Prestigious award for Dr John Gallagher

Dr Gallagher is a historian of Early Modern Britain and Europe, with particular interests in language, migration and education.

The Philip Leverhulme Prize awards £100,000 to ‘researchers at an early stage of their careers whose work has had international impact and whose future research career is exceptionally promising’. You can read more about the prizes on the Leverhulme Trust website.

The award will support Dr Gallagher to write his second monograph, ‘Strangers: Migration and Multilingualism in Early Modern London’. Dr Gallagher will also undertake research at archives in the UK and continental Europe, present at international conferences and take part in an intensive Arabic course to help expand his range of languages and to enhance the global reach of his future research.

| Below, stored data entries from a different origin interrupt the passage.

Computed values

With PBEsol, we obtain for the (100) tetragonal HfNi2Cu surface (No. 139) (5.6 Å film) a surface formation energy of 2.36 J/m^2.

Calculated properties

| crystal | space group | case | theory | result |
|---|---|---|---|---|
| hexagonal YNi₃Cu₂ | P6/mmm, no. 191 | (0001) in-plane biaxial strain of +1.5%, no out-of-plane cell relaxation | WC | density of states within about 0.2 eV of the Fermi level 0.715 states/eV per atom; energy relative to the unstrained cell 5.387 meV/atom; mean in-plane stress, positive in tension 4.910 GPa |
| monoclinic K₂GaYO₄ | P2/m, no. 10 | - | DFT-PBEsol | formation energy -2.21 eV per atom |
| rhombohedral Mn (manganese) | R3̄m, no. 166 | - | DFT (LDA) | density of states within about 0.2 eV of the Fermi level 1.344 states/eV per atom; mean Fermi velocity 3.062 10⁵ m/s |
| trigonal Ga₇AlSe₈ | P3m1, no. 156 | - | DFT (LDA) | theoretical band gap 0.84 eV |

Simulation summary

When an N atom (in C8H19HfN2; bonded to 2 C and Hf; accepting an H bond from O) of the adsorbed product of the step O-Hf(NEt2)3* → O-Hf(NEt2)(NEtCHMe)* + HNEt2 (earlier: Hf(NEt2)4 binds at O-H and loses NEt2 as HNEt2) on low-cristobalite SiO₂ (101) facet terminated by single silanols at 4.9/nm² (adsorbed at a surface density of 0.61 × 10¹⁴ per cm²) is calculated with PBEsol ΔSCF on r2SCAN+rVV10 geometries (remark: its lab check passed, but had no case like this; the product may have lower forms), the N 1s BE (vs. E_vac of the adsorbate-free surface, one-point calibration to experiment) is 403.13 eV.
We ran PBEsol ΔSCF on r2SCAN+rVV10 geometries on a surface N atom (bonded to 3 Si, and to Ru of the adsorbate; 1.1 Å below the adsorbate-free surface's top heavy atom) beside the adsorbed product of the step N-H* + RuCp2 → N-Ru(C5H5)* + CpH on (0001)-oriented β-Si₃N₄ with surface concentrations of 6.0 × 10¹⁴ NH₂/cm² and 6.0 × 10¹⁴ NH/cm² (adsorbed at a surface density of 0.67 × 10¹⁴ per cm²) (remark: its lab check passed, but had no case like this; the product may have lower forms) and found that its N 1s BE (vs. E_vac of the adsorbate-free surface, one-point calibration to experiment) is 401.14 eV and its N 1s BE shift from the substrate signal is 0.59 eV.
Calculated properties

With PBEsol, we obtain for Fe₆Al₃V₂Si [Cmmm, orthorhombic] a Hill-averaged shear modulus G_H of 140.5 GPa, an isotropic Young's modulus in the Voigt–Reuss–Hill (VRH) scheme of 351.0 GPa, a Γ-point frequency of the computational cell's topmost phonon branch of 416.7 1/cm, a mixing energy relative to Fe₂AlSi and Fe₂AlV in the P4/mmm structure of -43.03 meV/atom, a ν_VRH of 0.249 and a longitudinal wave velocity of the polycrystalline aggregate of 7.849 km/s. With MACE-MPA-0 (machine-learned potential), we obtain for CuGa3P2Te2 [P-4m2] a Hill-averaged shear modulus G_H of 28.48 GPa, an isotropic Young's modulus in the Voigt–Reuss–Hill (VRH) scheme of 73.89 GPa, an elastic constant C11 of 101.7 GPa, an elastic constant C12 of 28.60 GPa, an elastic constant C13 of 49.08 GPa and an elastic constant C33 of 90.69 GPa. With PET-OMat-S (machine-learned potential), we obtain for Ag₂SnSTe₂ [Cmc2₁, orthorhombic] a Hill-averaged shear modulus G_H of 11.60 GPa, an isotropic Young's modulus in the Voigt–Reuss–Hill (VRH) scheme of 31.69 GPa, a Γ-point frequency of the computational cell's topmost phonon branch of 263.3 1/cm, a ν_VRH of 0.366, a longitudinal wave velocity of the polycrystalline aggregate of 3.141 km/s and a S-wave velocity of the polycrystalline material of 1.444 km/s. Calculations on Cd₂Hg₃STe₄ [Cm, monoclinic] with N12 yield a Hill-averaged shear modulus G_H of 14.73 GPa, an isotropic Young's modulus in the Voigt–Reuss–Hill (VRH) scheme of 39.31 GPa, a ν_VRH of 0.334, a longitudinal wave velocity of the polycrystalline aggregate of 2.932 km/s, a S-wave velocity of the polycrystalline material of 1.462 km/s and a Debye temperature derived from elastic moduli of 152.3 K. Calculations on Sc4GeO8 [C2/m] with MACE-MPA-0+D3(BJ) (machine-learned potential) yield a Hill-averaged shear modulus G_H of 51.57 GPa, an isotropic Young's modulus in the Voigt–Reuss–Hill (VRH) scheme of 135.1 GPa, a Γ-point frequency of the computational cell's topmost phonon branch of 682.6 1/cm, a ν_VRH of 0.310, a longitudinal wave velocity of the polycrystalline aggregate of 6.796 km/s and a S-wave velocity of the polycrystalline material of 3.567 km/s. With SevenNet-0 (machine-learned potential), we obtain for GaSc2AlN4 [Pmmm] a Hill-averaged shear modulus G_H of 138.9 GPa, an isotropic Young's modulus in the Voigt–Reuss–Hill (VRH) scheme of 345.9 GPa, a ν_VRH of 0.245, a longitudinal wave velocity of the polycrystalline aggregate of 9.227 km/s, a S-wave velocity of the polycrystalline material of 5.364 km/s and a Debye temperature derived from elastic moduli of 811.0 K. Calculations on Hf₄Al₂CB [P3̄m1, trigonal] with PET-MAD-S 1.6 (machine-learned potential) yield a Hill-averaged shear modulus G_H of 85.88 GPa, an isotropic Young's modulus in the Voigt–Reuss–Hill (VRH) scheme of 205.3 GPa, an elastic constant C11 of 221.7 GPa, an elastic constant C12 of 48.60 GPa, an elastic constant C13 of 63.52 GPa and an elastic constant C33 of 215.6 GPa. Calculations on AgLiAl₂Se₄ [I4̄, tetragonal] with PBEsol yield a Hill-averaged shear modulus G_H of 17.87 GPa, an isotropic Young's modulus in the Voigt–Reuss–Hill (VRH) scheme of 47.78 GPa, an elastic constant C11 of 65.71 GPa, an elastic constant C12 of 38.81 GPa, an elastic constant C13 of 42.19 GPa and an elastic constant C33 of 60.98 GPa.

Dr Gallagher says: “I am thrilled and honoured to receive a Philip Leverhulme Prize to support my research. I hope to use the funding and time provided by this award to explore how early modern London worked as a multilingual city, charting how linguistic diversity shaped urban life at a crucial migration moment in English history.

“Migration and multilingualism helped shape early modern London as it grew into a global city, and I hope this work will be the first step in writing a comparative global history of multilingual cities. I’m excited to explore questions of language, migration, and belonging which are still so central to urban life today.”

You can learn more about Dr Gallagher’s research from his recent lecture to the Royal Historical Society titled 'Migrant Voices in the Multilingual City'.

His first book, Learning Languages in Early Modern England, is available in paperback from Oxford University Press.

You can also hear him on BBC Sounds, in the radio documentary A History of the Tongue, or on BBC Radio 3’s Free Thinking, where he is a regular presenter.

The Leverhulme Trust

Since its foundation in 1925, the Leverhulme Trust has provided grants and scholarships for research and education, funding research projects, fellowships, studentships, bursaries and prizes.

It operates across all academic disciplines, the intention being to support talented individuals as they realise their personal vision in research and professional training.

Today, it is one of the largest all-subject providers of research funding in the UK, distributing approximately £100 million a year.